EXERCISE DIRECTIONS: According to the text under study, about the receiver's action over a corporation's dividends, what did the records fail to show about the dividend?

TEXT UNDER STUDY:

1. In an action by the receiver of a corporation to recover dividends paid to a director when the corporation was insolvent, evidence was offered that the corporation was organized for the purpose of taking up the business of a manufacturing firm; that the fixtures, patterns, scales, and good will of the business were taken with its liabilities, and rated in subsequent inventories as assets; that the patterns and scales were overvalued; that the cost of repairs to the buildings and the cost of an exhibit at the World's Fair were rated as assets; that the expenditures on stock on hand were rated as assets: that the records showed no directors' meeting at which the dividend was voted; and that the indebtedness of the corporation exceeded its assets. Held, that this evidence was admissible on the question of insolvency of the corporation at the time of the paying of the dividend.

MATERIAL SHOWN:
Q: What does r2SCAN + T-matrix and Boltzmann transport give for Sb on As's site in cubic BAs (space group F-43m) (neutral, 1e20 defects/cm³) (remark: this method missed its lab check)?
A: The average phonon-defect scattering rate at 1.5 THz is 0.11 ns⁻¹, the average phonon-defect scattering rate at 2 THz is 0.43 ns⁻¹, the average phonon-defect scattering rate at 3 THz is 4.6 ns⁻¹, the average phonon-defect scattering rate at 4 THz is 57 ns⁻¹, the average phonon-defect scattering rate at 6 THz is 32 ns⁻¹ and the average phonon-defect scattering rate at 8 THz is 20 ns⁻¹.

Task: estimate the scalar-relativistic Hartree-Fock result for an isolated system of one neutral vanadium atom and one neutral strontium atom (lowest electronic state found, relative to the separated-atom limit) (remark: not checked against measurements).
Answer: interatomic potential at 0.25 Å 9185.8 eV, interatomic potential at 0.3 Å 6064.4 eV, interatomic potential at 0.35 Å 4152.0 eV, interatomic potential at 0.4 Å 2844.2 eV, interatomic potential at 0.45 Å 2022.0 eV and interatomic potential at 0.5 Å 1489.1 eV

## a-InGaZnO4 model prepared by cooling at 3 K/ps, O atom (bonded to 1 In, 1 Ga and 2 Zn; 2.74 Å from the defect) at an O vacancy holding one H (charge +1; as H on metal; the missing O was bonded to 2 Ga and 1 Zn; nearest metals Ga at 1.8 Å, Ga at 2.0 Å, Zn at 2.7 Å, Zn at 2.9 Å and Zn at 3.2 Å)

==

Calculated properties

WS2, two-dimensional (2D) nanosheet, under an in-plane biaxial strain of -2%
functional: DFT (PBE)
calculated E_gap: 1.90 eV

==

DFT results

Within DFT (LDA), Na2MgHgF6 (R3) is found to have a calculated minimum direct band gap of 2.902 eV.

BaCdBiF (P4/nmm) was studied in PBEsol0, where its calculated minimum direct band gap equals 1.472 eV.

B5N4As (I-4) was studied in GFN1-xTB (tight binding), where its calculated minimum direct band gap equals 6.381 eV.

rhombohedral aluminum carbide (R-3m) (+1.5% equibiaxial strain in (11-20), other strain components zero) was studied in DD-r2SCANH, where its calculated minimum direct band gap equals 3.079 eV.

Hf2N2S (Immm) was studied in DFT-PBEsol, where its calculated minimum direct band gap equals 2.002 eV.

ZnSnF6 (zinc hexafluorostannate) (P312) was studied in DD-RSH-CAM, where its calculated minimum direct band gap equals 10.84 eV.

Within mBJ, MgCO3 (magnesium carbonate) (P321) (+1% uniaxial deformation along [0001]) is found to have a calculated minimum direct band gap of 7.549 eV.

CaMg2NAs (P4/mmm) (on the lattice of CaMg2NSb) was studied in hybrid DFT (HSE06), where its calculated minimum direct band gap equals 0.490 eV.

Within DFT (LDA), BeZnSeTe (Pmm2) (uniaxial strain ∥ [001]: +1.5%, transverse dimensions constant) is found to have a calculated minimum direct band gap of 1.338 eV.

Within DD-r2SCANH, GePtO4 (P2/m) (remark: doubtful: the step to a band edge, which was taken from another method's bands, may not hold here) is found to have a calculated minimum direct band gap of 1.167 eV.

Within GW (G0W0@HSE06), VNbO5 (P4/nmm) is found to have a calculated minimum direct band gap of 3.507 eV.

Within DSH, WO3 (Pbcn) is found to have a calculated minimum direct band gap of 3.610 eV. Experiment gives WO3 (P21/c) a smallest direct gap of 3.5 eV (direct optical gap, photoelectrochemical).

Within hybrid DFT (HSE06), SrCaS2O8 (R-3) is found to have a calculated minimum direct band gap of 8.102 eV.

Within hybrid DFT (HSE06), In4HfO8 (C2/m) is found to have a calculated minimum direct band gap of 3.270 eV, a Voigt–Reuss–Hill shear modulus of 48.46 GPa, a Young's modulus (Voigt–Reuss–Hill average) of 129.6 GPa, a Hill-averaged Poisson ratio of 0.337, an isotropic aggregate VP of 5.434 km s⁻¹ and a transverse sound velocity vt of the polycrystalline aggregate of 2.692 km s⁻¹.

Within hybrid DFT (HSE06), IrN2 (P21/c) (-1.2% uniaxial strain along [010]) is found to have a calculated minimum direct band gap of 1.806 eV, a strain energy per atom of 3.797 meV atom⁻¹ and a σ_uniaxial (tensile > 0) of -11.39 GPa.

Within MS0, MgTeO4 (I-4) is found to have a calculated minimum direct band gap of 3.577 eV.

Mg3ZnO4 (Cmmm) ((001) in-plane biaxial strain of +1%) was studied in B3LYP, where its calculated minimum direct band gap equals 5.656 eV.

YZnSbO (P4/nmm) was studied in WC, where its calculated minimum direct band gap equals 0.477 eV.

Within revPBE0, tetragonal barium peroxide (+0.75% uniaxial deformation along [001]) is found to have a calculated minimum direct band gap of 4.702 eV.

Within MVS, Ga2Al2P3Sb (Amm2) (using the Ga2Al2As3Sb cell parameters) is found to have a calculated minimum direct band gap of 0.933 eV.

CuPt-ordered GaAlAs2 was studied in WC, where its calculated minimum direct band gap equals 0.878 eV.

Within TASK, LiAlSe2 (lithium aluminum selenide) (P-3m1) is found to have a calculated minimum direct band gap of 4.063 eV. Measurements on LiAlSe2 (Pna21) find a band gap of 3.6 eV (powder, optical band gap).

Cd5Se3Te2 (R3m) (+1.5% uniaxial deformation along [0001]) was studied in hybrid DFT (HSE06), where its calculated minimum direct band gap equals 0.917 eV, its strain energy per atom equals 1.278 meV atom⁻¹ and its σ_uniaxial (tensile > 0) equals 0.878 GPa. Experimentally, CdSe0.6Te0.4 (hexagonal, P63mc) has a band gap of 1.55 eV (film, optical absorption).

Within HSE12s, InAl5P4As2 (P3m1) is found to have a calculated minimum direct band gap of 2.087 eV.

RESULT OF THIS EXERCISE: They showed no directors' meeting at which the dividend was voted.